It’s the next step up on the supply chain that spells trouble. For solar, that’s ingots and wafers, followed by polysilicon. Today, the only producer of ingots and wafers in the U.S. is a company called Corning. It produces enough to meet about 25% of current domestic solar cell production, but cell production will more than quadruple by the end of this year compared to last year, according to ACP. Similarly, we produce enough polysilicon to meet Corning’s current needs, but not enough to meet anticipated cell demand. The announced projects in the pipeline will not add much on either front.
For batteries, it’s the anodes and cathodes. There’s currently one factory in California producing cathodes and at least one more under construction, but as there is nothing else in the pipeline, the ACP report expects cell manufacturers to rely on imported cathodes for the foreseeable future. Anodes are the one bright spot — there’s one factory producing what’s known as active anode material factory in the U.S., and four more anticipated by the end of this year. Together, they have the potential to meet demand by 2028, according to ACP.
The question now is whether that snowball effect kicked off by the IRA will continue. “A lot has changed about the outlook for future demand after the One Big Beautiful Bill Act passed,” Hess said. “We have seen some more project cancellations and pauses in construction recently.”
Most recently, a company called Maxeon Solar Technologies canceled a $1 billion cell and module factory in New Mexico. The company had been “fighting for its life” since 2024, according to Canary Media.
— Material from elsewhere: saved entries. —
Computed values

- Cu2MgGeSeS3 (space group Cm): Boltzmann equation in r²SCAN Wigner coherence term as a fraction of the total lattice thermal conductivity at room temperature (r2SCAN, Boltzmann transport) 2.60 %, ratio of maximum to minimum directional lattice thermal conductivity at room temperature from the Boltzmann transport equation with the r2SCAN functional 1.13, lattice contribution to the thermal conductivity along the least conducting axis at room temperature, calculated by solving the BTE with the r²SCAN functional 5.08 W/mK, average phonon linewidth-to-frequency ratio at room temperature from the Boltzmann transport equation with r2SCAN 2.91 %, average lattice thermal conductivity at room temperature (r2SCAN) 5.4 W/mK
- SrCaYRuO6 (space group Pc): Boltzmann equation in r²SCAN Wigner coherence term as a fraction of the total lattice thermal conductivity at room temperature (r2SCAN, Boltzmann transport) 18.00 %, average phonon linewidth-to-frequency ratio at room temperature from the Boltzmann transport equation with r2SCAN 2.80 %
- BiGa2Te4 (space group P4/nnc): Boltzmann equation in r²SCAN+rVV10 Wigner coherence term as a fraction of the total lattice thermal conductivity at room temperature (r2SCAN, Boltzmann transport) 5.16 %, ratio of maximum to minimum directional lattice thermal conductivity at room temperature from the Boltzmann transport equation with the r2SCAN functional 1.85, lattice contribution to the thermal conductivity along the least conducting axis at room temperature, calculated by solving the BTE with the r²SCAN functional 1.39 W/mK, average phonon linewidth-to-frequency ratio at room temperature from the Boltzmann transport equation with r2SCAN 1.22 %, BTE-calculated mean phonon thermal conductivity κph at room temperature using the r²SCAN functional 1.79 W/mK, average κ_lat (r2SCAN+vdW, 300 K, grain size 20 nm) 0.670 W/mK
- Be2Si2AsP3 (space group C2): Boltzmann equation in r²SCAN Wigner coherence term as a fraction of the total lattice thermal conductivity at room temperature (r2SCAN, Boltzmann transport) 0.06 %, ratio of maximum to minimum directional lattice thermal conductivity at room temperature from the Boltzmann transport equation with the r2SCAN functional 1.07, lattice contribution to the thermal conductivity along the least conducting axis at room temperature, calculated by solving the BTE with the r²SCAN functional 80.41 W/mK, mean relative phonon linewidth at room temperature (r2SCAN) 0.2 %, BTE-calculated mean phonon thermal conductivity κph at room temperature using the r²SCAN functional 82.42 W/mK
- Ag2Ta4O11 (space group R-3c): Boltzmann equation in r²SCAN Wigner coherence term as a fraction of the total lattice thermal conductivity at room temperature (r2SCAN, Boltzmann transport) 49.05 %, ratio of maximum to minimum directional lattice thermal conductivity at room temperature from the Boltzmann transport equation with the r2SCAN functional 1.51, lattice contribution to the thermal conductivity along the least conducting axis at room temperature, calculated by solving the BTE with the r²SCAN functional 1.32 W/mK, average phonon linewidth-to-frequency ratio at room temperature from the Boltzmann transport equation with r2SCAN 7.37 %, BTE-calculated mean phonon thermal conductivity κph at room temperature using the r²SCAN functional 1.54 W/mK, average lattice thermal conductivity at room temperature for a grain size of 20 nm (r2SCAN) 1.35 W/mK
- MgCd4Se5 (space group I-4): Boltzmann equation in r²SCAN+rVV10 Wigner coherence term as a fraction of the total lattice thermal conductivity at room temperature (r2SCAN, Boltzmann transport) 2.55 %, lattice thermal conductivity anisotropy κ_max/κ_min at room temperature (dispersion-corrected r2SCAN) 1.19, κ_lat along the lowest-conductivity axis (T = 300 K, r2SCAN+rVV10) 3.78 W/mK, mode-averaged phonon linewidth normalized by frequency at room temperature in r2SCAN with van der Waals corrections 2.1 %, BTE-calculated mean phonon thermal conductivity κph at room temperature using the r²SCAN functional 4.26 W/mK
- Bi2Te3 (space group R-3m): Boltzmann equation in r²SCAN+rVV10 (remark: relaxed again to a volume 8% larger than its try's) Wigner coherence term as a fraction of the total lattice thermal conductivity at room temperature (r2SCAN, Boltzmann transport) 5.00 %, ratio of maximum to minimum directional lattice thermal conductivity at room temperature from the Boltzmann transport equation with the r2SCAN functional 2.92, lattice contribution to the thermal conductivity along the least conducting axis at room temperature, calculated by solving the BTE with the r²SCAN functional 0.75 W/mK, average phonon linewidth-to-frequency ratio at room temperature from the Boltzmann transport equation with r2SCAN 2.10 %, average lattice thermal conductivity at room temperature (r2SCAN+rVV10) 1.71 W/mK; vs expt.: thermal conductivity = 2 W/(m K) (300 K)
- monoclinic AlNbO4 (space group C2/m): Boltzmann equation in r²SCAN Wigner coherence term as a fraction of the total lattice thermal conductivity at room temperature (r2SCAN, Boltzmann transport) 2.35 %, ratio of maximum to minimum directional lattice thermal conductivity at room temperature from the Boltzmann transport equation with the r2SCAN functional 1.44, minimum over directions of the r2SCAN lattice thermal conductivity (LTC) at room temperature 14.72 W/mK, average phonon linewidth-to-frequency ratio at room temperature from the Boltzmann transport equation with r2SCAN 1.32 %, BTE-calculated mean phonon thermal conductivity κph at room temperature using the r²SCAN functional 17.06 W/mK; vs expt.: thermal conductivity = 2 W/(m K) (polycrystal, 90.6% dense, 298 K, laser flash with DSC heat capacity)
- BeGeAs2 (space group I-42d): Boltzmann equation in r²SCAN+rVV10 Wigner coherence term as a fraction of the total lattice thermal conductivity at room temperature (r2SCAN, Boltzmann transport) 0.29 %, ratio of maximum to minimum directional lattice thermal conductivity at room temperature from the Boltzmann transport equation with the r2SCAN functional 1.04, lattice contribution to the thermal conductivity along the least conducting axis at room temperature, calculated by solving the BTE with the r²SCAN functional 45.95 W/mK, average phonon linewidth-to-frequency ratio at room temperature from the Boltzmann transport equation with r2SCAN 0.24 %, average lattice thermal conductivity at room temperature (r2SCAN+rVV10) 47.1 W/mK
- GaAlSb2 (space group R3m): Boltzmann equation in r²SCAN+rVV10 Wigner coherence term as a fraction of the total lattice thermal conductivity at room temperature (r2SCAN, Boltzmann transport) 0.13 %, ratio of maximum to minimum directional lattice thermal conductivity at room temperature from the Boltzmann transport equation with the r2SCAN functional 1.08, lattice contribution to the thermal conductivity along the least conducting axis at room temperature, calculated by solving the BTE with the r²SCAN functional 38.12 W/mK, mode-averaged phonon linewidth normalized by frequency at room temperature in r2SCAN with van der Waals corrections 0.4 %, BTE-calculated mean phonon thermal conductivity κph at room temperature using the r²SCAN functional 40.16 W/mK
- ZnGaPS (space group R3m): Boltzmann equation in r²SCAN Wigner coherence term as a fraction of the total lattice thermal conductivity at room temperature (r2SCAN, Boltzmann transport) 0.32 %, ratio of maximum to minimum directional lattice thermal conductivity at room temperature from the Boltzmann transport equation with the r2SCAN functional 1.09, lattice contribution to the thermal conductivity along the least conducting axis at room temperature, calculated by solving the BTE with the r²SCAN functional 30.26 W/mK, average phonon linewidth-to-frequency ratio at room temperature from the Boltzmann transport equation with r2SCAN 1.22 %, BTE-calculated mean phonon thermal conductivity κph at room temperature using the r²SCAN functional 31.21 W/mK
- ZnSc2S4 thiospinel: Boltzmann equation in r²SCAN Wigner coherence term as a fraction of the total lattice thermal conductivity at room temperature (r2SCAN, Boltzmann transport) 3.75 %, ratio of maximum to minimum directional lattice thermal conductivity at room temperature from the Boltzmann transport equation with the r2SCAN functional 1.00, lattice contribution to the thermal conductivity along the least conducting axis at room temperature, calculated by solving the BTE with the r²SCAN functional 9.05 W/mK, average phonon linewidth-to-frequency ratio at room temperature from the Boltzmann transport equation with r2SCAN 1.52 %, average lattice thermal conductivity at room temperature (r2SCAN) 9 W/mK
- CdZnTeS (space group R3m): Boltzmann equation in r²SCAN Wigner coherence term as a fraction of the total lattice thermal conductivity at room temperature (r2SCAN, Boltzmann transport) 4.04 %, ratio of maximum to minimum directional lattice thermal conductivity at room temperature from the Boltzmann transport equation with the r2SCAN functional 1.03, lattice contribution to the thermal conductivity along the least conducting axis at room temperature, calculated by solving the BTE with the r²SCAN functional 2.40 W/mK, average phonon linewidth-to-frequency ratio at room temperature from the Boltzmann transport equation with r2SCAN 7.48 %, average lattice thermal conductivity at room temperature (r2SCAN) 2.42 W/mK
- scheelite-type ScVO4 (space group I4_1/a): Boltzmann equation in r²SCAN Wigner coherence term as a fraction of the total lattice thermal conductivity at room temperature (r2SCAN, Boltzmann transport) 12.68 %, ratio of maximum to minimum directional lattice thermal conductivity at room temperature from the Boltzmann transport equation with the r2SCAN functional 1.46, lattice contribution to the thermal conductivity along the least conducting axis at room temperature, calculated by solving the BTE with the r²SCAN functional 4.17 W/mK, average phonon linewidth-to-frequency ratio at room temperature from the Boltzmann transport equation with r2SCAN 2.52 %, BTE-calculated mean phonon thermal conductivity κph at room temperature using the r²SCAN functional 5.46 W/mK, average lattice thermal conductivity at room temperature for a grain size of 20 nm (r2SCAN) 3.75 W/mK
- CdAl4Sb4S (space group R3m): Boltzmann equation in r²SCAN+rVV10 Wigner coherence term as a fraction of the total lattice thermal conductivity at room temperature (r2SCAN, Boltzmann transport) 0.49 %, ratio of maximum to minimum directional lattice thermal conductivity at room temperature from the Boltzmann transport equation with the r2SCAN functional 1.84, lattice contribution to the thermal conductivity along the least conducting axis at room temperature, calculated by solving the BTE with the r²SCAN functional 8.26 W/mK, average phonon linewidth-to-frequency ratio at room temperature from the Boltzmann transport equation with r2SCAN 0.65 %, BTE-calculated mean phonon thermal conductivity κph at room temperature using the r²SCAN functional 12.87 W/mK
- karrooite (MgTi2O5) (space group Cmcm): Boltzmann equation in r²SCAN Wigner coherence term as a fraction of the total lattice thermal conductivity at room temperature (r2SCAN, Boltzmann transport) 7.19 %, κL,max/κL,min (r2SCAN, 300 K) 1.18, minimum over directions of the r2SCAN lattice thermal conductivity (LTC) at room temperature 9.18 W/mK, mean relative phonon linewidth at room temperature (r2SCAN) 2.9 %, BTE-calculated mean phonon thermal conductivity κph at room temperature using the r²SCAN functional 9.88 W/mK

It’s also majority owned by a Chinese state-owned company. The
OBBBA was likely the nail in the coffin, as it penalizes solar developers who source panels from companies with Chinese ownership.
OBBBA also shortened the timeline for the wind and solar tax credits, while the Trump administration’s hostility to wind and solar permitting has made it more difficult for projects to get built before the credits expire. Hensley said the Trump administration’s hostility toward clean energy has added a lot of risk into the system, complicating final investment decisions for manufacturers.
On the flip side, tariffs have the potential to help some domestic producers. Duties on imports from countries such as Cambodia, India, and Vietnam, all major manufacturers of solar panels, “have made their exports to the U.S. almost prohibitive,” Lara Hayim, the head of solar research at BloombergNEF, told me in an email. “This sort of policy framework could continue to provide some protection for domestic manufacturers,” she said, but there are still plenty of countries with low enough tariffs that they will continue to serve the U.S. and compete with domestic manufacturers.
Hensley said that the Trump administration’s tariffs were a double edged sword. They can help domestic manufacturers, but not if they make all of the inputs into the product more expensive.
“That’s a problem with these blanket type of tariffs that aren’t really fine-tuned to target the behavior that you’d like to see,” he told me. “I think we’re seeing a lot of that push and pull and tension in the system at the moment.”
Between Trump’s tariffs and the OBBBA, there’s no doubt that the manufacturing boom sparked by the IRA is slowing. But Hensley is optimistic that the progress will continue. “We haven’t attracted all of the supply chain yet. It’s still a work in progress, but so far the signs are quite good.”